The best jazz this week: Naomi Berrill celebrates second album

Andreas Varady teams up with David Lyttle in the northwest while Aoife Doyle plays Dublin

Naomi Berrill: draws on classical, folk, jazz and rock sources, but the results are resistant to easy definition

Naomi Berrill: draws on classical, folk, jazz and rock sources, but the results are resistant to easy definition

 

Saturday, Jan 6

 Naomi Berrill
Black Gate Cultural Centre, Galway, 8pm, 10, blackgate.ie
Galway-born, Florence-based cellist Naomi Berrill is one of those brave and inventive musicians, entirely unfettered by genre, who is describing the future of art music. Scion of a notable Galway musical family, Berrill is back in the west tonight to launch her second album, To The Sky, with support from her talented brothers, clarinetist Matthew and trumpeter Peter. Berrill’s spacious, ethereal music draws on classical, folk, jazz and rock sources, but the results are resistant to easy definition – best to just check it out for yourself through Hand Made Music, a series of beautifully atmospheric performance videos, filmed in the workshops of Florence’s artisans and craftspeople, available on Berrill’s YouTube channel. 

Thursday, Jan 11

 Aoife Doyle Band
Arthurs, Dublin, 9pm, 10, arthurspub.ie
Aoife Doyle combines the guts and vulnerability of a blues singer with the poise and musicianship of a well-schooled jazz artist.

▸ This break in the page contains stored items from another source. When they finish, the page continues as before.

At the PET-OMat-S (machine-learned potential) level, Pd3PtTe6 [Cm] shows an energy of mixing ΔE_mix (reference states: Pt2Te3 and Pd2Te3, both in space group R-3m) of 16.38 meV per atom.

First-principles data

Crystal & Symmetry & System & Method & Remark & Result \\
\hline
HfSSe & - & $\mathrm{v_{Hf}}^{×}$ center (next to 4 S and 2 Se) in a sheet, 27 atoms/cell & SCAN & doubtful & electron affinity 4.83 eV \\
In$_{3}$AgNi & P3m1 & - & GGA-PBE & - & formation energy -0.05 eV/atom \\
geikielite (TiMgO$_{3}$) & - & (0001) surface, slab thickness = 18.7 Å & vdW-DF-cx & - & electron affinity 2.38 eV \\
ZnSnSe$_{2}$ & R3m & two-dimensional structure, 2-layer-thick film & PBE+D3 & - & calculated band gap 0.55 eV \\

The Dublin-born vocalist’s two albums to date have charted her growth from singer to songwriter, and she always keeps impeccable musical company. This Arthurs show is no different, with Doyle’s regular quartet – featuring pianist Johnny Taylor, bassist Andrew Csibi and drummer Dominic Mullen – representing very much the Irish scene’s gold standard when it comes to accompanying singers. 

Friday, Jan 12

 David Lyttle & Andreas Varady
Yeats Memorial Building, Sligo, 7pm, 10/5, davidlyttle.com (also Sunday 14, Bennigans, Derry, 5pm, £5)
Slovakian guitarist Andreas Varady cut his teeth as a child prodigy busking for change on the streets of Limerick, but his star has ascended to dizzy heights since then, snapped up by Quincy Jones’ management company and touring the world with his idol George Benson. All that is due, at least in part, to the help and encouragement he received from Belfast drummer and producer David Lyttle, who spotted the young guitarist and produced his debut album back in 2010. The two are reuniting for a couple of duo dates in the northwest this month, a rare chance to catch Varady back on Irish soil – not to mention the ever-busy  Lyttle, who has just returned from a British Council-sponsored residency in China.